→ EXERCISE OBJECTIVE
According to the passage about Pinkett Smith and the red table, what did her son, Jaden, come to the table to talk about?

→ PROVIDED PASSAGE
=-=-=

It’s why Demi Moore and her two daughters with Bruce Willis, Rumer and Tallulah Willis, called Smith to discuss the effects of addiction on a family at the red table. Smith, whose own mother is more than 20 years sober, “loved” the idea.
“I have that in my family. That’s what was deeply relatable to me, and I wanted to see their process of healing,” Pinkett Smith continues. “She trusted us to do that…because so many of us are being affected in that way, but very rarely do we talk about it and very rarely do we know how to talk about it.”
Pinkett Smith says she doesn’t arrive at the table pretending to have the answers. Instead, she has a litany of nonjudgmental questions. In fact, the Girls Trip star says she learns more from her guests, especially her cohost and only daughter, Willow.
“That’s why we have such a hard time in our mother-daughter relationships…. Our daughters are our mirrors,” she explains. “They’re our mirrors. And so a lot of times we have to confront things of our past in present time with things that our daughters are going through, and we’d just rather not.”
Pinkett Smith has also welcomed her son, Jaden, to the table to talk about his vegetarian and vegan eating habits. Still, learning to mother him is likely an interesting topic for a future Red Table Talk.
It took a lot of trial and error with Jaden.”
“It took a lot of trial and error with Jaden because…I had a certain idea of what a Black boy is supposed to look like, what a Black boy was supposed to be and how a Black boy emotionally needs to be in the world to survive it,” the Baltimore native admits. “And then I had to realize, Whoa, whoa, whoa. This Black boy doesn’t come from where you come from.”
“It is night and day,” she says of her upbringing compared with Jaden’s. “So I had to educate myself and I had to get out of how I was raised…and allow him his individuality in his reality, not mine.”
And although she’s proud of the free Black boy she’s helped nurture in the world, the American Son producer isn’t blind to the realities of what it means to be Black in America, and the garden variety oppression that you can’t escape even if your parents are rich and famous.
“I had to learn how to educate him because he’s still a Black boy in America,” Pinkett Smith continues. “It’s tough. It takes us as mothers continuously being able to look at our child, see what they need and, instead of forcing them to become what we want them to be, adjust ourselves to nurture who they are.”

=-=-=

→ GIVEN MATERIAL
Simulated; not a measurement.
{"formula": "ZnInAsTe", "space_group": "R3m", "property": "spin–orbit splittings at the band edges", "method": {"name": "r²SCAN with spin–orbit coupling", "program": "dft", "known_error": "In our tests on 11 semiconductors with no atom heavier than tellurium, r²SCAN's split-off energies were typically 5% under the measured ones (in Carrier and Wei, arXiv:cond-mat/0403409), while its gaps are usually too narrow, and its spin splittings have had only one test against measurement (Sakano et al., arXiv:1205.3005)."}, "notes": ["The bands, and so the gap, were made self-consistent with spin–orbit coupling, with no atom moved.", "The remaining notes are on the crystal's structure and ground state.", "Without spin–orbit coupling, a narrow gap in r²SCAN+rVV10 of a compound of Sb, Te, Hg or Tl can be too wide as well as too narrow.", "With spin–orbit coupling a gap in r²SCAN+rVV10 is usually too narrow, so it needn't be nearer the real one than the gap without."], "values": {"r²SCAN_gap_without_the_coupling_eV": 0.68, "r²SCAN_gap_with_the_coupling_eV": 0.5, "valence_top_at": "Γ", "conduction_bottom_at": "Γ", "valence_split_off_energy_eV": 0.54, "valence_spin_splitting_meV": 0, "valence_spin_splitting_coefficient_α_eV_Å": "under 0.05", "conduction_spin_splitting_meV": 2, "conduction_spin_splitting_coefficient_α_eV_Å": 0.47}, "structure": {"cell": {"a": 4.302, "c": 21.1}, "sites": [["Zn", "3a", 0, 0, 0], ["In", "3a", 0, 0, 0.4875], ["As", "3a", 0, 0, 0.1148], ["Te", "3a", 0, 0, 0.6226]], "relaxed_in": "r²SCAN+rVV10", "starting_structure": "a calculated one, made by putting other elements into a structure from the Materials Project or the Crystallography Open Database and relaxing it with the learned potential PET-OMat"}, "ground_state": {"method": "r²SCAN+rVV10", "program": "dft", "energy_above_hull_meV_per_atom": 10, "magnetic_order": "none"}, "notes_on_the_results": {"notes": ["Without the coupling, the valence edge at Γ has three levels within 34 meV. With it, the second pair of levels there lies 27 meV lower than the first, and the third 558 meV lower. That fits one threefold level which the crystal field has split, with a split-off energy of 544 meV, though the levels' orbitals weren't examined.", "Without the coupling, the conduction edge isn't a threefold level that lies clear of the other bands, so it gets no split-off energy.", "Spins at the valence edge: the band's two branches lie within 1 meV of each other. Near Γ they have no splitting that is linear in k, or one with a coefficient under 0.05 eV Å.", "Spins at the conduction edge: the band's two branches lie 2.1 meV apart. Near Γ they part by 2αk, with a linear coefficient α of 0.47 eV Å across [0 0 1] and next to nothing along it. The spins circle round the point at right angles to k, in Rashba's pattern. Their component along any one axis makes up at most 50% of their squared length, with each direction of k weighted by its splitting squared."]}, "run_times": {"this_property": ["r²SCAN single point, 2 runs (4 atoms): 3 s (108 k-points) and 5 s (392 k-points) on 4 vCPUs (AMD EPYC).", "r²SCAN single point with band energies, 4 runs (4 atoms, 196 k-points): from 4 s (bands at 12 k-points) to 10 s (bands at 150 k-points) on 4 vCPUs (AMD EPYC), summing to 23 s.", "r²SCAN+SOC single point with band energies (4 atoms, 196 k-points, with a search for the band edges): 13 s on 16 vCPUs (AMD EPYC).", "Together these used 5.5 vCPU-minutes."]}}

=-=-=

→ RESULT FOR THIS EXERCISE
His vegetarian and vegan eating habits.